DQN (and maybe other algo) should take into account the "num_envs_per_worker" config when computing the round robin native_ratio used to determined the number of steps to use for training

A possible improvement:

DQN (and maybe other algo) should take into account the “num_envs_per_worker” config when computing the round robin native_ratio used to determined the number of steps to use for training

When computing the native ratio below (from DQNTrainer) (to know for how many steps to train compared to the steps added in the replay buffer), we should use:

native_ratio = (
    config["train_batch_size"] / (config["rollout_fragment_length"]*config["num_envs_per_worker"]))

instead of

native_ratio = (
    config["train_batch_size"] / config["rollout_fragment_length"])
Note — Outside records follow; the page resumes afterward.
DFT results

Q: What does DFT (PBEsol) give for LaCeTiAlO6 (space group No. 146)?
A: The total magnetic moment per atom is 0.20 μB per atom.

Q: What does rVV10 give for ScAgO2 (space group No. 194) ((0001) in-plane biaxial strain of +1%)?
A: The calculated bandgap energy is 2.32 eV.
When unstrained ScAgO2 (R-3m) is measured, the optical gap is 3.8 eV (powder, diffuse reflectance).

Task: estimate the PBEsol+D3 result for cinnabar (HgS) (space group No. 154) (under biaxial strain of +1.6% in the (11-20) plane, other dimensions fixed).
Answer: lowest ω_opt(Γ) (< 0 if imaginary) 38.67 1/cm

Q: What does DFT (PBEsol) give for Ag2CS3 (space group No. 11)?
A: The K_0 is 30 GPa.

Q: What does r²SCAN+rVV10 give for Ni2Ge (space group No. 194) ((11-20) in-plane biaxial strain of +0.5%)?
A: The average volume per atom is 11.4 Å³ per atom.

Q: What does PET-OMat-S (machine-learned potential) give for MgW2Si2 (space group P4/mbm)?
A: The c44 is 113.9 GPa, the Hill-averaged Poisson ratio is 0.263, the isotropic aggregate V_P is 5.492 km/s, the aggregate shear-wave velocity V_S is 3.115 km/s and the Debye temperature from elastic constants is 419.8 K.

Task: estimate the PBEsol0 result for Li2CuRh3S6 (space group No. 148) (remark: doubtful: the cell and its end members may not have kept one structure).
Answer: excess enthalpy over a mechanical mixture of P-3m1 LiRhS2 and P-3m1 CuRhS2 0.242 meV atom⁻¹

Q: What does DFT-LDA give for Ni3Sn4 (space group No. 12)?
A: The average volume per atom is 16.9 Å³ per atom.
In experiments on it, the volume is 17.86 Å³/atom (diffraction).

Q: What does PBEsol+D3(BJ) give for LiAlTe2 (space group No. 156)?
A: The calculated direct band gap is 1.288 eV.

Task: estimate the HSE12 result for Pt4Cu (space group No. 139).
Answer: average volume per atom 14.5 Å³ per atom

Q: What does HISS give for Be5Ti (space group No. 191) (at the lattice parameters of Be5Hf)?
A: The calculated bandgap energy is 0.00 eV.

Q: What does r²SCAN+D4 give for In2H2O2SeS (space group Pm)?
A: The m_e* is 0.23 m0.

Task: estimate the DFT (PBEsol) result for ordered Sc0.5In0.5N (space group No. 10).
Answer: average volume per atom 11.9 Å³ per atom

Q: What does DFT (PBEsol) give for ScAl2B2N5 (space group Imm2)?
A: The hole conductivity effective mass (directional harmonic mean) is 1.786 m0, the Hill-averaged shear modulus G_H is 81.63 GPa, the Young's modulus E in the Hill approximation is 218.7 GPa, the Hill-averaged Poisson ratio is 0.339 and the isotropic aggregate V_P is 9.796 km/s.

Q: What does hybrid DFT (HSE06) give for Ba3SrSn2S8 (space group No. 5)?
A: The density is 3.941 g/cc, the ⟨d_NN⟩ is 2.578 Å, the lattice constant a is 10.80 Å, the length of lattice vector b is 7.647 Å, the c-axis lattice parameter is 10.14 Å and the ∠(a, c) of the conventional cell is 91.20 °.

Task: estimate the DFT (PBEsol) result for K2InBiI5Br (space group No. 1).
Answer: hole conductivity effective mass (directional harmonic mean) 0.206 m0, Hill-averaged shear modulus G_H 4.21 GPa, Young's modulus E in the Hill approximation 11.46 GPa, highest Γ-point phonon frequency of the simulation cell 118.0 1/cm, excess enthalpy over a mechanical mixture of R3 K2InBiBr6 and R3 K2InBiI6 1.381 meV atom⁻¹ and Hill-averaged Poisson ratio 0.361

Task: estimate the DFT-LDA result for LaFBr2 (space group No. 194) (uniaxially strained by +1.5% along [11-20]).
Answer: energy difference ΔE with respect to the unstrained lattice 1.373 meV atom⁻¹ and σ_uniaxial (tensile > 0) 1.174 GPa

Task: estimate the DFT (r2SCAN) result for SrCa2Zn (space group No. 99).
Answer: E_f -0.10 eV/atom

Q: What does MACE-MPA-0 (machine-learned potential) give for Sc4S (space group No. 166) (remark: without LO-TO splitting)?
A: The maximum zone-center phonon frequency (no LO-TO splitting) is 322 1/cm.

Q: What does MN12-SX give for calcite CaCO3?
A: The calculated direct band gap is 7.411 eV.

Task: estimate the DFT (r2SCAN) result for CsK2TlF4 (space group Cm).
Answer: Cs–neighbour distance averaged over the 6 closest atoms 2.844 Å and K–neighbour distance averaged over the 6 closest atoms 2.825 Å

Task: estimate the DFT (r2SCAN) result for W2NbIr (space group P42/mmc) (on the lattice of Ta2NbIr).
Answer: DOS within ~0.2 eV of E_F 1.150 states/eV per atom

Task: estimate the DFT-LDA result for Sr2Sn4Te5S (space group No. 12) (remark: doubtful: the cell and its end members may not have kept one structure).
Answer: excess enthalpy over a mechanical mixture of Immm SrSn2Te3 and Immm SrSn2S3 14.81 meV atom⁻¹

Q: What does DFT (r2SCAN) give for AgScGeO4 (space group No. 82)?
A: The average volume per atom is 16.3 Å³ per atom.

Q: What does DFT (r2SCAN) give for ordered Ge0.1Sn0.9 (space group No. 160) ((0001) in-plane biaxial strain of +3%)?
A: The strain along the (0001) plane normal is -1.439 %.

Task: estimate the DFT (r2SCAN) result for SrPt4O8 (space group No. 166).
Answer: average volume per atom 15.6 Å³ per atom

Task: estimate the DFT (PBEsol) result for CuPt2NiAl4 (space group No. 65).
Answer: E_f -0.70 eV/atom

Task: estimate the r²SCAN+rVV10 result for BaCaNi (space group No. 11) (uniaxially strained by +2% along [100]).
Answer: average volume per atom 34.7 Å³ per atom

Task: estimate the DFT (PBEsol) result for MgNbZn2 (space group No. 225).
Answer: average volume per atom 15.9 Å³ per atom

Q: What does DFT (r2SCAN) give for Rb6Cl2I3Br (space group No. 5)?
A: The E_f is -2.00 eV/atom.

Task: estimate the TASK result for Rb2AsCl5 (space group No. 107) (remark: doubtful).
Answer: m_e* 1.18 m0

Q: What does DFT-LDA give for TaZr2SiC4 (space group No. 156) (pressurized to 4.5 GPa)?
A: The DOS within ~0.2 eV of E_F is 0.443 states/eV per atom.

This is because the effective “rollout_fragment_length” is (“rollout_fragment_length” * “num_envs_per_worker”) as described in the doc:

# Divide episodes into fragments of this many steps each during rollouts.
# Sample batches of this size are collected from rollout workers and
# combined into a larger batch of `train_batch_size` for learning.
#
# For example, given rollout_fragment_length=100 and train_batch_size=1000:
#   1. RLlib collects 10 fragments of 100 steps each from rollout workers.
#   2. These fragments are concatenated and we perform an epoch of SGD.
#
# When using multiple envs per worker, the fragment size is multiplied by
# `num_envs_per_worker`. This is since we are collecting steps from
# multiple envs in parallel. For example, if num_envs_per_worker=5, then
# rollout workers will return experiences in chunks of 5*100 = 500 steps.
#
# The dataflow here can vary per algorithm. For example, PPO further
# divides the train batch into minibatches for multi-epoch SGD.
"rollout_fragment_length": 200,

This change is related to rllib.agents.dqn.dqn.py:

def calculate_rr_weights(config: TrainerConfigDict) -> List[float]:
    """Calculate the round robin weights for the rollout and train steps"""
    if not config["training_intensity"]:
        return [1, 1]
    # e.g., 32 / 4 -> native ratio of 8.0
    native_ratio = (
        config["train_batch_size"] / config["rollout_fragment_length"])
    # Training intensity is specified in terms of
    # (steps_replayed / steps_sampled), so adjust for the native ratio.
    weights = [1, config["training_intensity"] / native_ratio]
    return weights
1 Like

In fact we may even need to use

native_ratio = (
    config["train_batch_size"] / (config["rollout_fragment_length"]*config["num_envs_per_worker"]*config["num_workers"]))
1 Like

Thanks @Maxime_Riche ! This looks totally reasonable. I’ll create a PR.